● Directions for this task
List, in order, all the time stamps given in parentheses in the transcript about debt collectors and letter vendors.

There's a lot of arguments. We've all seen how many amicus briefs were filed in the Hunstein case and all the arguments set forth there. But I think the three come down to, one communicating, or not communicating, transcending information to a third-party letter vendor. The letter vendor is a medium, therefore it's not a communication to them. You're using them as a medium to convey. Another important argument is that the regulatory, Regulation F has set forth numerous times where you can use a vendor. It's not specifically set forth in the law itself, but in the commentary it provides that they understand vendors are routinely used.

Mike Poncin (06:56):

And the other one would be is that prior decisions have found, we would think of the Flood case, which was the Supreme Court of Colorado, but that looked at the FTC letter and incidental contact. You've been able to, you think about using a translator on a phone call. And in the FTC, back in 1992 said, well, that's fine to convey the information to the translator. That's not a communication. It's incidental contact. It's not a violation.

Mike Poncin (07:23):

So I think those are three of the top arguments at this point in time.

John Rossman (07:27):

So Mike, talk to me a little bit about this medium argument, this argument that the letter vendor's a medium. And I know you and I have talked about it quite a bit. But there is some historical precedent for the position that a debt collector communicating through a medium or with a medium does not constitute a communication in connection with an attempt to collect a debt, the sharing of information. And I know one instance that you mentioned relates to a translation-type service, where if you're communicating with a consumer and their preferred language is something other than English, you could use a translation service.

John Rossman (08:00):

Mike, what other circumstances since the FDCPA's been around, and 1977 was when the FDCPA was enacted, what are some other examples you can give our listeners or viewers regarding where a medium has been authorized to be used by a debt collector?

Mike Poncin (08:14):

Well, and you think about it, the FDCPA actually says you can use a telegraph service. So you're providing the information to the telegraph operator. And what's interesting, in both the translator and telegraph instances you know the translator's hearing the information about the debt, the telegraph information is likewise getting that information. A letter vendor is receiving encrypted information that no employee looks at. They don't know the debt information, what the balance is. They don't know what consumer owes how much to who. This is a automated process that sends these out without anybody actually seeing the information. So unlike the other two instances, a telegraph and a translator where they have that information, the letter vendor is actually not seeing the information that the consumer is objecting to.

John Rossman (09:02):

Yeah. I agree, Mike. I think it's something where there has to be some recognition that if people are going to be communicating with people about debts, in some circumstances there might need to be a medium to facilitate that communication.

● Stored data
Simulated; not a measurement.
{"formula": "SrS", "space_group": "Pm-3m", "property": "Seebeck coefficient against doping and temperature", "of": {"carriers": "holes"}, "method": {"name": "Boltzmann equation at a constant relaxation time, on HSE06's bands with spin–orbit coupling, as our own script fitted them to its levels and r²SCAN's", "program": "The DFT code and BoltzTraP2 26.3.1", "known_error": "In our only tests with gaps over 1 eV in r²SCAN, on three oxides and TiCoSb, whose gaps reach 2.2 eV, it fell short of all 14 measured coefficients, typically by a third."}, "notes": ["BoltzTraP2 interpolated the bands from 200 k-points that symmetry leaves distinct, and misses further points near the edges by about 2 meV.", "Each mass is that of one parabolic band with as many holes and the same conductivity or Seebeck coefficient.", "While one sign of carrier conducts, the coefficient depends on how the relaxation time changes with energy, and not on its length. The second set of values has scattering in proportion to the density of states, which in doped crystals missed measurements by more, nearly always falling short, and sometimes had the wrong sign.", "Doping only moves the Fermi level in the static crystal's bands, which is crude at 10²¹ per cm³. Phonon drag and polarons are left out, and whether the crystal can be so doped or so heated isn't calculated.", "The remaining notes are on the crystal's structure and ground state.", "A real form can lie above another if it is made at high pressure or temperature. DFT can also misrank two forms, as r²SCAN puts rutile above anatase, and hcp Co above bcc.", "The gap in r²SCAN is typically 20 to 30% too narrow, by our tests."], "caution": "Some of these results are doubtful; see the notes after them.", "values": {"net_doping_per_cm3": [1e+18, 1e+19, 1e+20, 1e+21], "seebeck_coefficient_microvolt_per_K": {"300 K": [528, 331, 151, 45], "600 K": [624, 426, 235, 90], "900 K": [687, 489, 295, 136]}, "seebeck_coefficient_with_scattering_by_density_of_states_microvolt_per_K": {"300 K": [473, 279, 107, 18], "600 K": [564, 367, 178, 38], "900 K": [617, 420, 226, 62]}, "conductivity_over_relaxation_time_1e18_per_ohm_m_s": {"300 K": [0.062, 0.61, 6.0, 50], "600 K": [0.057, 0.57, 5.6, 48], "900 K": [0.053, 0.53, 5.2, 46]}, "fermi_level_below_the_valence_band_top_eV": {"300 K": [-0.09, -0.03, 0.05, 0.24], "600 K": [-0.24, -0.12, 0.01, 0.23], "900 K": [-0.42, -0.24, -0.05, 0.2]}, "conductivity_mass_in_electron_masses": {"300 K": [0.46, 0.46, 0.47, 0.56], "600 K": [0.49, 0.49, 0.5, 0.58], "900 K": [0.53, 0.54, 0.54, 0.62]}, "seebeck_mass_in_electron_masses": {"300 K": [1.3, 1.3, 1.3, 1.5], "600 K": [1.4, 1.4, 1.4, 1.6], "900 K": [1.5, 1.5, 1.5, 1.8]}, "highest_power_factor_over_relaxation_time_1e10_W_per_m_K2_s": {"300 K": 14, "600 K": 40, "900 K": 84}, "doping_at_that_power_factor_per_cm3": {"300 K": 1e+20, "600 K": 5e+20, "900 K": 1e+21}, "seebeck_coefficient_at_that_power_factor_microvolt_per_K": {"300 K": 128, "600 K": 122, "900 K": 136}, "gap_of_these_bands_eV": 2.74}, "structure": {"cell": {"a": 3.652}, "sites": [["Sr", "1a", 0, 0, 0], ["S", "1b", 0.5, 0.5, 0.5]], "relaxed_in": "r²SCAN", "starting_structure": "a calculated one from the Materials Project"}, "ground_state": {"method": "r²SCAN", "program": "dft", "energy_above_hull_meV_per_atom": 302, "magnetic_order": "none"}, "notes_on_the_results": {"notes": ["The bands are r²SCAN's, corrected by a fit to HSE06's own levels at 58 k-points. Near the edges the fit misses a point that is left out of it by about 1 meV, on average.", "The bands have a gap of 2.74 eV, against a gap of 2.21 eV in r²SCAN with spin–orbit coupling.", "Within 0.3 eV of their top, the valence bands have maxima at M (3 valleys). Valleys with a barrier of under 15 meV between them count as one.", "The highest power factor is sought among the dopings of 10¹⁷ to 10²¹ per cm³ that give the coefficient the carriers' own sign, and leave the Fermi level within 0.5 eV of the gap. At 900 K it is still rising at one of those limits.", "The remaining notes are on the crystal's structure and ground state.", "The crystal lies 302 meV per atom above another structure of this formula, a measured one (COD 7101265) in space group Fm-3m."]}, "run_times": {"this_property": ["r²SCAN+SOC single point with band energies, 7 runs (2 atoms, 256 k-points): from 5 s (bands at 19 k-points) to 11 s (bands at 70 k-points) on 4 vCPUs (Intel Xeon), summing to 56 s.", "Gaussian-process model of a hybrid's correction to the bands, 3 runs: 2 s each on 4 vCPUs (AMD EPYC), summing to 6 s.", "HSE06+SOC single point with band energies, 2 runs (2 atoms, 5×5×5 k-mesh, light settings): 10 s (bands at 20 k-points) and 19 s (bands at 28 k-points) on 16 vCPUs (Intel Xeon).", "BoltzTraP2, band interpolation and Boltzmann transport (2 atoms, 5 bands, 200 irreducible k-points): 20 s on 4 vCPUs (AMD EPYC).", "BoltzTraP2, band interpolation and search for valleys (2 atoms, 5 bands, 200 irreducible k-points): 18 s on 4 vCPUs (AMD EPYC).", "Together these used 14 vCPU-minutes."]}}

● Written reply
06:56, 07:23, 07:27, 08:00, 08:14, 09:02